Published Nov 18, 2009The meteoric rise of 21-year-old Alan Palomo, doing business as Neon Indian, is an example of new media hype at its runaway-train finest. All the elements are there: blog-fuelled hysteria over single "Deadbeat Summer," rave reviews for the excellent full-length Psychic Chasms and a recent feature on ABC World News. So for a tour like this you knew that the kids would come. And so they did, packing Vancouver's diminutive Shine nightclub to the rafters despite weather that was about as bad as it gets in Vancouver.
The performance wasn't without problems, though.
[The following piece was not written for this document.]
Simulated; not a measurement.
{"formula": "Pd2AuBr6", "space_group": "C2/m", "property": "relaxed structure and formation energy", "method": {"name": "r²SCAN+rVV10", "program": "dft"}, "notes": ["A learned potential took the relaxation's first steps, and DFT finished it. No distortion of lower symmetry was looked for, except any that an order of spins or orbitals brings, so the crystal may be unstable against one.", "The values with spin–orbit coupling rest on a further run, with no atom moved and the spins started along c. All the others leave it out.", "The hull is built from a list of measured and predicted phases of these elements, in the same method. Most of those were relaxed by a learned potential and then loosely by DFT, which in a few left the potential's cell as it was.", "In our tests the cohesive energies of 22 transition metals missed by 0.4 eV per atom on average, and a compound carries its elements' errors in proportion.", "A label such as Br1 counts that element's sites, in the structure's order.", "The formation energy is relative to fcc Pd (ferromagnetic in r²SCAN+rVV10, unlike the real metal; the moments lower that metal by about 10 meV per Pd atom), fcc Au and solid Br₂.", "Our list of phases has no other structure of this formula, so none was compared.", "Its gap is called direct or indirect in the zone of the magnetic cell, which is twice as large as the crystal's primitive cell and folds its bands.", "Without a U, the gap in r²SCAN+rVV10 of a compound with moments on an open d shell can be several times too narrow.", "r²SCAN+rVV10 can choose the wrong magnetic order, or give one to a crystal that really has none."], "structure": {"cell": {"a": 7.724, "b": 12.911, "c": 6.285, "beta": 119.3}, "sites": [["Pd", "4e", 0.25, 0.25, 0], ["Au", "2c", 0, 0, 0.5], ["Br", "4g", 0, 0.1349, 0], ["Br", "8j", 0.2265, 0.3611, 0.3026]], "relaxed_in": "r²SCAN+rVV10", "before_relaxation": {"source": "a calculated one from the Alexandria database", "space_group": "C2/m", "cell": {"a": 8.041, "b": 13.113, "c": 6.688, "beta": 120.3}, "sites": [["Pd", "4e", 0.25, 0.25, 0], ["Au", "2c", 0, 0, 0.5], ["Br", "4g", 0, 0.141, 0], ["Br", "8j", 0.2344, 0.3621, 0.2887]]}}, "values": {"formation_energy_eV_per_atom": -0.235, "energy_above_hull_meV_per_atom": 84, "cohesive_energy_eV_per_atom": 2.63, "band_gap_eV": 0.21, "gap_is_direct": false, "least_direct_gap_eV": 0.29, "density_g_per_cm3": 5.4, "volume_Å3_per_atom": 30.36, "magnetic_order": "antiferromagnetic", "kind_of_order_is_decided_in_this_method": true, "net_moment_μB_per_formula_unit": 0.0, "formation_energy_with_spin_orbit_eV_per_atom": -0.229, "band_gap_with_spin_orbit_eV": 0.18, "dimensions_of_bonding": 3, "is_polar": false, "nearest_neighbours_Å": {"Pd–Br": 2.44, "Au–Br": 2.58}, "neighbours": {"Pd": "4 Br (2 at 2.44 and 2 at 2.46 Å) [PdBr₄ square]", "Au": "4 Br at 2.58 Å [AuBr₄ square]", "Br1": "2 Pd at 2.44 Å (105° apart)", "Br2": "1 Pd at 2.46 Å and 1 Au at 2.58 Å (Pd–Br–Au 115°)"}, "shortest_distances_of_other_pairs_Å": {"Pd–Pd": 3.86}, "lowest_mixture_of_other_formulas": [{"formula": "Pd3Br8", "space_group": "P4_32_12", "share_of_atoms": 0.815, "formation_energy_eV_per_atom": -0.371, "structure_is_by_analogy": true}, {"formula": "AuBr3", "space_group": "P2_1/c", "share_of_atoms": 0.099, "formation_energy_eV_per_atom": -0.172, "structure_is_from": "the Materials Project"}, {"formula": "Au", "share_of_atoms": 0.086}], "energy_above_that_mixture_meV_per_atom": 84}, "notes_on_the_results": {"notes": ["Through its 4 Br, Pd shares corners with 2 Pd (Pd–Br–Pd 105°) and 2 Au. Through its 4 Br, Au shares corners with 4 Pd.", "Spin–orbit coupling changes the gap by at most a third, and on average narrows the direct gaps by under a third of the least one, so the bands are taken not to be inverted by it."], "on_the_method": {"known_error": "On compounds with a large volume per atom in our tests, it missed measured formation enthalpies by 0.06 eV per atom and volumes by 1.7% on average. Its competing phases and elements may have used any of our builds. Put on one zero, their energies agreed within 0.13 meV per atom in nine of ten, but about one magnetic run in fifty ended in another state."}}, "run_times": {"relaxation_and_ground_state": ["The learned potential PET-MAD, first guess at the structure, which DFT may not use (9 atoms): 12 s on 4 vCPUs (Intel Xeon).", "r²SCAN+rVV10 single point, 3 runs (9 atoms): from 14 s (80 k-points, light settings) to 23 s (72 k-points, spin-polarised, light settings) on 4 vCPUs (Intel Xeon), summing to 54 s.", "r²SCAN+rVV10 single point, 14 runs (spin-polarised): from 5 s (9 atoms, 80 k-points, light settings) to 57 s (18 atoms, 196 k-points) on 16 vCPUs (Intel Xeon), summing to 3.6 min.", "r²SCAN+rVV10 relaxation (9 atoms, 135 k-points, spin-polarised, 6 steps): 22 s on 16 vCPUs (Intel Xeon).", "r²SCAN+rVV10 single point with band energies, 4 runs (18 atoms, spin-polarised): from 23 s (24 k-points, bands at 12 k-points) to 90 s (196 k-points, bands at 30 k-points) on 16 vCPUs (Intel Xeon), summing to 4.1 min.", "r²SCAN+rVV10+SOC single point with band energies, 2 runs (18 atoms, 24 k-points): 37 s (bands at 12 k-points) and 50 s (with a search for the band edges over many further k-points) on 16 vCPUs (Intel Xeon).", "Together these used 2.6 vCPU-hours."]}}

There isn't really a stage to speak of at Shine (it's more of a dance club), so unless you were exceptionally tall or had managed to wedge yourself up front, you weren't seeing much of the band. Not that there was much to see - Neon Indian collaborator and visual artist Alicia Scardetta's projections were seemingly absent from what is often billed as a sort of multimedia show, and Palomo and his touring band didn't do much to make up for it. Neon Indian is also a little short on material; the set lasted about half an hour, which was a little disappointing given the long wait (they didn't get started until 12:45 p.m., following nearly three hours of competent but unremarkable DJ sets). This meant that by the end of this Monday evening, most gainfully employed audience members had bolted for home.
Despite all of this, the show was a definite success. There is something exciting about Neon Indian - they have captured a certain cultural zeitgeist, sounding like the latest lo-fi sensation from the Woodsist roster peppered with the 8-bit nostalgia popularized by Crystal Castles. This may not bode well for their longevity, but for the time being, their hazy but danceable reimagining of '80s pop is one of the best things going. Augmented by live drums, and with synth licks flitting across the beats like acid tracers, Psychic Chasms tracks like "Terminally Chill" and "Ephemeral Artery" had the tightly packed audience swaying and bobbing euphorically, taking a short, sunny, drug-hazed vacation from the record-setting deluge outside.